▸ Reading passage
2. What does it mean to "shortcut" ?
Before going further it is worth considering both the definition of
the Cluster, and two possible definitions of "shortcut".
2.1 What is a Cluster?
In [2] a MARS Cluster is defined as the set of IP/ATM interfaces that
are willing to engage in direct, ATM level pt-mpt SVCs to perform IP
multicast packet forwarding. Each IP/ATM interface (a MARS Client)
must keep state information regarding the ATM addresses of each leaf
node (recipient) of each pt-mpt SVC it has open. In addition, each
MARS Client receives MARS_JOIN and MARS_LEAVE messages from the MARS
whenever there is a requirement that Clients around the Cluster need
to update their pt-mpt SVCs for a given IP multicast group.
It is worth noting that no MARS Client has any concept of how big its
local cluster is - this knowledge is kept only by the MARS that a
given Client is registered with.
Fundamentally the Cluster (and the MARS model as a whole) is a
response to the requirement that any multicast IP/ATM interface using
pt-mpt SVCs must, as group membership changes, add and drop leaf
nodes itself. This means that some mechanism, spanning all possible
group members within the scopes of these pt-mpt SVCs, is required to
collect group membership information and distribute it in a timely
fashion to those interfaces. This is the MARS Cluster, with certain
scaling limits described in [4].
2.2 LIS/Cluster boundary "shortcut"
The currently popular definition of "shortcut" is based on the
existence of unicast LIS boundaries. It is tied to the notion that
LIS boundaries have physical routers, and cutting through a LIS
boundary means bypassing a router. Intelligently bypassing routers
that sit at the edges of LISs has been the goal of NHRP. Discovering
the ATM level identity of an IP endpoint in a different LIS allows a
direct SVC to be established, thus shortcutting the logical IP
topology (and very real routers) along the unicast path from source
to destination.

▸ Directions
- a) According to the passage on MARS Clusters and shortcuts, why is a mechanism needed to collect group membership information and distribute it in a timely fashion? Answer in one to three sentences.
- b) In the passage on MARS Clusters and shortcuts, what alone keeps the knowledge of how big a Client's local cluster is?

▸ Provided data
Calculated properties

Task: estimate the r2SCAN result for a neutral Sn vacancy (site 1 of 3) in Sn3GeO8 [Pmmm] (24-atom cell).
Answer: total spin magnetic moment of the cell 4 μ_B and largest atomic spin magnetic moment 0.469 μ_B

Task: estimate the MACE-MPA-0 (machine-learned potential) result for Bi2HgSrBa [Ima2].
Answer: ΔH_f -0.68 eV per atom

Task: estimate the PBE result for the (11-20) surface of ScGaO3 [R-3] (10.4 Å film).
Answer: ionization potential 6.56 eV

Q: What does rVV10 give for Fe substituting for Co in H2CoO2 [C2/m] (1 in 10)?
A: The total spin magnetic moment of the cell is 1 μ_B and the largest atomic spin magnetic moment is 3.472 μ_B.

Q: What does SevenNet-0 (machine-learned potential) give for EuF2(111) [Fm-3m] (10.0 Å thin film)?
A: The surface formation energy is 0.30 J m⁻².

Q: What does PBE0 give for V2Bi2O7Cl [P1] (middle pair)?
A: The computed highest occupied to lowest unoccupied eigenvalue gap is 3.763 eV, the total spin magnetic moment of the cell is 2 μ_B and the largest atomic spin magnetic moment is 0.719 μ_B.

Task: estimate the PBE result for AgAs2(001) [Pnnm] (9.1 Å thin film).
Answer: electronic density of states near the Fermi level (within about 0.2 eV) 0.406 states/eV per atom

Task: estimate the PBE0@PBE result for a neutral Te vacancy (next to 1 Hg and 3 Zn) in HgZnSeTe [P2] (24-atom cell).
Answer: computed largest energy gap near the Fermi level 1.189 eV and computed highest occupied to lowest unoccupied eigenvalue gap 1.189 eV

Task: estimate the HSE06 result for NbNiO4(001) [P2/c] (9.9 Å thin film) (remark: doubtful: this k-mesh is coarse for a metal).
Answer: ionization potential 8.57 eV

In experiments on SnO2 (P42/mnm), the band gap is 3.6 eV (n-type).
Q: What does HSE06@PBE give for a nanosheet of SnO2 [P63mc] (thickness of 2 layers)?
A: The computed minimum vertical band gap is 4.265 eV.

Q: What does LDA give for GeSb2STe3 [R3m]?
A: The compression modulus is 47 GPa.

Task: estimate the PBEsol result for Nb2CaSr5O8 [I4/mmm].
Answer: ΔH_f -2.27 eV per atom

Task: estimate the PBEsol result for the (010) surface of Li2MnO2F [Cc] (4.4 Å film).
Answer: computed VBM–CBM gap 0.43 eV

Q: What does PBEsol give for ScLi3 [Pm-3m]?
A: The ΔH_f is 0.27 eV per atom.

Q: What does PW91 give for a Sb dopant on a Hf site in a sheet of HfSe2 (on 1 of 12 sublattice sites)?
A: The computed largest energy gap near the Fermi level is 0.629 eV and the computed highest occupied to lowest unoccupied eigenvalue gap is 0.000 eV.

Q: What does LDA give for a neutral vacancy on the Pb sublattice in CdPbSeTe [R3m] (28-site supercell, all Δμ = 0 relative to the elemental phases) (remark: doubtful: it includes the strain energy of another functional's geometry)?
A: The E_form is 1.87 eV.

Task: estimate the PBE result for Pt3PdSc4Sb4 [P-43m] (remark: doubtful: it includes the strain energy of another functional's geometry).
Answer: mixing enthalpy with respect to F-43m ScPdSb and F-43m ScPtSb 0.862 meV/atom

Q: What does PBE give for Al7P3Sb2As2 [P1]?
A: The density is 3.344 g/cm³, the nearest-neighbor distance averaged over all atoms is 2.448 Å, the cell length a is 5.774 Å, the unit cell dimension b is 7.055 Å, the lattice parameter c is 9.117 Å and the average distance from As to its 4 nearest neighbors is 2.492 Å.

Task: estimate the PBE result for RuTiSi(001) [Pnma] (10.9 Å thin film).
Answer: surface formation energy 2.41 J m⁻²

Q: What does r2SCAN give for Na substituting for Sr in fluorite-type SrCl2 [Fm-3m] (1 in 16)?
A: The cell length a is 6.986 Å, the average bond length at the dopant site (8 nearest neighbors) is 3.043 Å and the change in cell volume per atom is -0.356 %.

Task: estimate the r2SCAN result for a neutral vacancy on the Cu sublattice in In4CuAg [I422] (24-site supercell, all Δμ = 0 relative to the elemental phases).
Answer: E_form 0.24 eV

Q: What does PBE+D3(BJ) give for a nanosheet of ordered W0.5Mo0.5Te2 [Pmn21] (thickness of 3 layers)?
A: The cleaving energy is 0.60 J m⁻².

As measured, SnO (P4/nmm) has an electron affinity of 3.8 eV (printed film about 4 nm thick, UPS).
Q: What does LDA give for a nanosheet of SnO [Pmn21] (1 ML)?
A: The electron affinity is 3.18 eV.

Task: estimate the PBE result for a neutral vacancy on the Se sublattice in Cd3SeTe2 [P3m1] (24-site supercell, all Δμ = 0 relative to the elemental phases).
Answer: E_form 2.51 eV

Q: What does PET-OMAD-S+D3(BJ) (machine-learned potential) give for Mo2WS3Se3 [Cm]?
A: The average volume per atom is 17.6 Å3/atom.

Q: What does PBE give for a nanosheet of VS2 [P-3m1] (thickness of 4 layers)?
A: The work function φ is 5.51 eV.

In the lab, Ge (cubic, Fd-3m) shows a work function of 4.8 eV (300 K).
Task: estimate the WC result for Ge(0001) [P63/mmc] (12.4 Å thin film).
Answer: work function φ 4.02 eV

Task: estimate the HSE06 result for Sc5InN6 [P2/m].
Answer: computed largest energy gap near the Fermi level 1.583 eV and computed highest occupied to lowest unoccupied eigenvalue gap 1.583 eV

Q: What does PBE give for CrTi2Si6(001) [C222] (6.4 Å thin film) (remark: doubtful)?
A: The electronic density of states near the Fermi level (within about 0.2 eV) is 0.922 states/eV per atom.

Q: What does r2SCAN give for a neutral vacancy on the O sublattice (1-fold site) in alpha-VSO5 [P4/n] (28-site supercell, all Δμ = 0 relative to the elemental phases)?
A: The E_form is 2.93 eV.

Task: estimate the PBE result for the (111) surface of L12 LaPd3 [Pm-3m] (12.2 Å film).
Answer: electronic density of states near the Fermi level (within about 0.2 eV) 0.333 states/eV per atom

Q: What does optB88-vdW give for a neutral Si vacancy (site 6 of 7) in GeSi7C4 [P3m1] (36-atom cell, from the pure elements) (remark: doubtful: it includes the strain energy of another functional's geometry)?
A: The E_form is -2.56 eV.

▸ Answer set
- a) Any multicast IP/ATM interface using pt-mpt SVCs must add and drop leaf nodes itself as group membership changes. A mechanism spanning all possible group members within the scopes of these SVCs is therefore required to gather the membership information and get it to those interfaces in time.

- b) The MARS that the given Client is registered with.